The Commentaries are an essential tool for practitioners like military commanders, officers and lawyers to be able to ensure protection of victims during armed conflict. They will be used to train members of the armed forces, prepare instructions for armed forces and ensure that military orders comply with the law. But they will also be useful for judges who have to apply humanitarian law, including in criminal courts and tribunals where those accused of violating the law may be prosecuted. Other users include lawyers in government, international organizations, the ICRC and National Red Cross and Red Crescent Societies, as well as academics. We know that the 1950s Commentaries have been useful for them. So we are confident that the updated Commentaries will become an equally important tool, as they provide more nuanced insights and references.
How do the Commentaries reflect the prevalence of today's non-international armed conflicts?
As the majority of conflicts today are of a non-international character, the regulation of these conflicts has become a crucial issue. Article 3 is a central provision of the Conventions on these conflicts and the new Commentary provides a comprehensive interpretation of all the aspects of this "mini Convention". These include its scope of application, the requirement of humane treatment, the care for the wounded and sick, humanitarian activities, and criminal aspects and compliance. But it also deals with pressing topics such as sexual violence and non-refoulement, which is the prohibition of sending people back to countries where their lives could be in danger.
What other developments do the Commentaries take into account?

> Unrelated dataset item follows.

Computed properties of Cd3Mg3S5Se (Pmm2)

Cd3Mg3S5Se was derived from Cd3Zn3S5Se (Pmm2; itself made from CdS by substitution) by replacing Zn by Mg.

A good example is the way the protection of women is addressed. The reference in the original Commentary to women as "weaker than oneself and whose honour and modesty call for respect" would no longer be considered appropriate. Of course, the original Commentaries were a product of the social and historical context of the time. Today, however, there is a deeper understanding that women, men, girls and boys have specific needs and capacities linked to the different ways armed conflict may affect them. The new Commentary reflects the social and international legal developments in relation to equality of the sexes.
Do the new Commentaries take into account other areas of international law?
When the Geneva Conventions were adopted, many areas of international law were still in their infancy, such as human rights law, international criminal law and refugee law, but they have grown significantly in the meantime. These areas of law are complementary to humanitarian law as they all seek to provide protection to persons in need of it. Humanitarian law is not a self-contained body of law; there is a lot of communication with other areas of international law. Therefore, current interpretations offered in the new Commentaries take these developments in other areas into account whenever they are relevant for the interpretation of a Convention rule. There are also developments in other, more technical areas such as the law of treaties or the law on State responsibility which are also reflected in the new Commentaries.
On 22 March 2016, the ICRC hosted a panel for the Launch of the Updated Commentary on the First Geneva Convention. This livestreamed event offered the Commentaries' perspective on key humanitarian issues while showing their practical utility on the ground.